The reason Contract For Differences (popularly known as CFDs) products were developed was to allow clients to enjoy full advantages of owning a stock, ETF, index or commodity position while not owning the physical underlying instrument. Normally, a customer will enter into a CFD contract at a quoted price. Now, the variation in that price of entry with the price at the close of the position is settled by cash. Hence the name Contract For Difference.

However, it is important to note that trading CFDs is not without its own risks. For instance, a customer could lose all the money deposited.

In CFD trades, customers can buy and close position by selling later. Also, customers could sell and close the day by buying. The term for buying is ‘go long’ while that of selling is referred technically as ‘go short’. If you sell at a higher/lower price than the one you bought at, you will get gain/loss accordingly.

There has been a remarkable growth in the CFD popularity over the past couple of years. In fact, it is believed that it is fast becoming the number one option for people who want to trade in the financial markets.

How CFDs work

Rather than purchasing 1000 shares of Alibaba from a broker, a customer could opt instead to buy 1,000 Alibaba CFDs on Plus500 Trading Platform. Assuming that Alibaba experiences a $5 dollar fall in price, the customer will make a loss of $5000. On the other hand, if the prices go up by $5, the same client ends up with a profit of $5,000. This is similar to if the customer had bought actual shares being traded on the bourse.

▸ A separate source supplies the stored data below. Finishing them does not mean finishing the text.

| Crystal | Space group | Case | Method | Mean atomic volume [Å³/atom] | measured |
|---|---|---|---|---|---|
| B$_3$N$_2$As | P3m1, no. 156 | - | MACE-MPA-0 (machine-learned potential) | 8.3 | - |
| Hf2ZrTi3N6 | C2/m | +0.8% uniaxial strain along [100] | r2SCAN | 10.7 | - |
| InGaAsBi | P$\bar{4}$m2, no. 115 | - | PBEsol+D3 | 29.2 | - |
| Ni$_2$ZrMg | Amm2, no. 38 | - | vdW-DF-cx | 15.7 | - |
| Hg$_3$MgTe$_4$ | P$\bar{4}$3m, no. 215 | - | LDA | 33.3 | - |
| InMo$_4$C$_2$As | P$\bar{6}$m2, no. 187 | - | r2SCAN | 14.1 | - |
| Al$_3$CoTi$_2$ | P4/mmm, no. 123 | - | PET-OMat-S (machine-learned potential) | 14.7 | - |
| MoZrP | P$\bar{6}$2m, no. 189 | - | AM05 | 15.5 | - |
| Ti$_3$Te$_2$ | I4/mmm, no. 139 | - | HSE06+D3(BJ) | 19.6 | - |
| ZnGa2SnN4 | Pmm2 | - | PBEsol | 12.4 | - |
| NbSc$_2$KO$_6$ | R3, no. 146 | - | PBEsol | 12.6 | - |
| ZnZr$_2$C | R$\bar{3}$m, no. 166 | - | PET-MAD-S 1.6 (machine-learned potential) | 16.9 | - |
| K2ZnSe2 | Ibam | - | r2SCAN | 29.4 | - |
| Hg$_7$ZnSSe$_7$ | P3m1, no. 156 | - | r2SCAN | 28.2 | - |
| K$_2$RbCsSe$_2$ | P4mm, no. 99 | - | OFR2 | 37.0 | - |
| AlIn$_2$As$_3$ | P$\bar{3}$m1, no. 164 | - | PBEsol | 21.1 | - |
| CsZnAgSe2 | Cmme | - | r2SCAN | 29.4 | - |
| Zr6SnSi | Pm-3 | - | SevenNet-l3i5 (machine-learned potential) | 20.9 | - |
| Tl$_2$Pt$_2$AgLa | Cccm, no. 66 | - | mBEEF | 21.8 | - |
| Zn$_2$Ta | I4/mmm, no. 139 | - | rVV10 | 15.8 | - |
| BaPtInSn2 | Imm2 | +1.6% biaxial strain in the (001) plane | r2SCAN | 27.5 | - |
| BiCa$_3$BrCl$_2$ | P4/mmm, no. 123 | - | r2SCAN | 31.7 | - |
| AlIn$_6$N$_6$Sb | R3m, no. 160 | - | PBEsol | 16.7 | - |
| Cu$_4$Ca$_2$Te$_3$Se | Cm, no. 8 | - | HSE06 | 23.2 | - |
| Mg$_4$O$_3$S | I$\bar{4}$2m, no. 121 | at 12 GPa | r2SCAN | 11.7 | - |
| SnAg$_2$Mg | P4/mmm, no. 123 | - | rSCAN | 19.4 | - |
| AgScSe$_2$ | R3m, no. 160 | - | HSE06 | 23.9 | - |
| PtRh$_2$Zn | I4/mmm, no. 139 | - | PBEsol | 13.8 | - |
| Cd4Zn2Se2TeS3 | P1 | - | HSE06 | 26.1 | - |
| AgCu$_3$ | P$\bar{6}$m2, no. 187 | - | PET-MAD-S 1.6 (machine-learned potential) | 13.1 | - |
| Au3InSnBi | No. 146 | - | OFR2 | 22.8 | - |
| ottemannite (Sn$_2$S$_3$) | - | uniaxial [010] strain of +1.5% | PBEsol0 | 23.3 | unstrained Sn2S3 (Pnma): volume 23.34 Å³/atom (diffraction) |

Plus500 Trading Platform offer CFD on common financial instruments. Its other benefits are that there is no Stamp Duty and no Exchange charges. It also eliminates the many problems that characterise trading with the underlying shares. These include delays and costs of physically delivering the shares, registration as well as custody or holding charges made by brokers.

Another important benefit with regard to trading CFDs is in the sense that customers are able to trade on margin by using leverage. CFD trading imply that customers are able to trade share portfolios, commodities or indices while not having to have large amounts of capital tied up. With regard to the above example, a customer purchasing $50,000 worth of Microsoft shares would only be required to pay an initial margin of $5000 for equivalent CFD portfolio.

In case there is any financial entitlement like dividends, this is adjusted for by using cash, and it goes directly to the account of a CFD holder. But the downside is that, unlike holders of equity shares, CFD holders do not wield any voting powers.

It is quite easy and straightforward to trade at Plus500. There are essentially no commissions or any hidden fees. Bid/ask spread compensate for the services of Plus500.

At the software’s main lobby, there is buy/sell prices for all available instruments. When you enter an order to purchase an instrument, the Plus500 platform lets you add a stop loss, trailing stop or profit limit. This not only protects your position but also your profits.
To know each instrument’s trading hours, just check the Trading Platform details link for the particular instrument.